Improve Soft Skills Training for High School Students
Soft skills such as critical thinking, communication, and teamwork are critical for success in almost any workplace, yet less than fifty percent of Wyoming employers are satisfied with new hires’ work skills. Wyoming could implement a statewide simulated workplace program to help its high school students gain professional skills and prepare for real-world job expectations.
Formalize Industry-Led Job Training Programs for Carbon Tech
Wyoming could design training programs to ensure that in-state workers are ready for jobs in the carbon tech industry. To build this talent pipeline, Wyoming could establish an industry-led job training council that identifies right-fit skills and facilitates training partnerships.
Build a Comprehensive Carbon Tech Cluster Partnership
Despite the visionary investments Wyoming has made in carbon tech research centers, the state currently lacks a comprehensive strategy to develop the industry. Across the country and the world, the most successful clusters are driven by an intentional, overarching plan to attract companies, pass enabling policies, and hit key metrics. Wyoming could benefit greatly from the creation of a formal public-private partnership with industry, research centers, NGOs, and government leaders to strategically grow the state’s nascent carbon tech cluster.
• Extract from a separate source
Calculated properties

The reaction GeCl4(g) + H* → GeCl3* + HCl(g) (exchange with a surface group; the two bonds swap partners) at a surface Si atom on H-covered Si(110) (1.25 nm² cell) was studied in transition-state theory on HSE06-D3(BJ)//r2SCAN+rVV10 with a ωB97M-V cluster correction (remark: not checked against measurements), where its lg(r/s⁻¹) per vacant site for reaction from the gas phase at 400 °C and 1 Torr equals -14.8, its lg(r/s⁻¹) per vacant site for reaction from the gas phase at 600 °C and 1 Torr equals -10.8, its lg(r/s⁻¹) per vacant site for reaction from the gas phase at 800 °C and 1 Torr equals -8.2, its lg(r/s⁻¹) per vacant site for reaction from the gas phase at 1000 °C and 1 Torr equals -6.4, its decadic logarithm of the unimolecular rate constant (s⁻¹) for reaction of the adsorbed complex at 400 °C equals -6.5 and its decadic logarithm of the unimolecular rate constant (s⁻¹) for reaction of the adsorbed complex at 600 °C equals -2.0.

Broadcast Wyoming’s Business Assets
From its abundance of land and business-friendly environment to its spirit of self-reliance and incredible recreational resources, Wyoming has much to offer carbon tech firms considering expansion or relocation. The state can highlight these resources with a marketing strategy that showcases its favorable business climate.
Leverage the High-Speed Internet Opportunity in Local Communities
Wyoming showed tremendous leadership by instituting a statewide broadband funding program in 2018. To maximize its impact, the state could increase incentives for competitive applications from municipalities who want to take advantage of this funding. By expanding access to internet services across local communities, Wyoming can position itself to foster a robust carbon tech value chain that supplies businesses with a pipeline of innovative R&D efforts and skilled technical workers.
Build a Strong Foundation for Future Foreign Direct Investment
Foreign direct investment (FDI) can be of particular value to Wyoming’s carbon tech industry since many innovative companies are based outside of the United States. Wyoming could build its reputation as a global leader in carbon tech by establishing more formal relationships with potential international trade partners, which could generate future investment in the state.
Create Incentives to Drive Demand for Wyoming’s Carbon Tech Products
Wyoming has an opportunity to update its infrastructure, particularly roads, bridges, and dams, with locally made carbon tech products. To leverage this opportunity, Wyoming could institute a set of procurement policies for public contracts to stimulate purchases of carbon tech products manufactured in-state. Setting up a competitive process that notifies and rewards bidders on state contracts for purchasing Wyoming-made carbon tech products—such as carbon tech concrete for road repair—will drive demand and open up key business opportunities to grow the industry.
Unleash Wyoming’s Wind Market
Wyoming carbon tech manufacturers could benefit from selling their products to the manufacturers of wind turbine components and transmission lines to be used for in-state wind projects. To fully harness this potential, Wyoming could foster its wind industry by providing dedicated leadership, policy stability, and tailored tax incentives.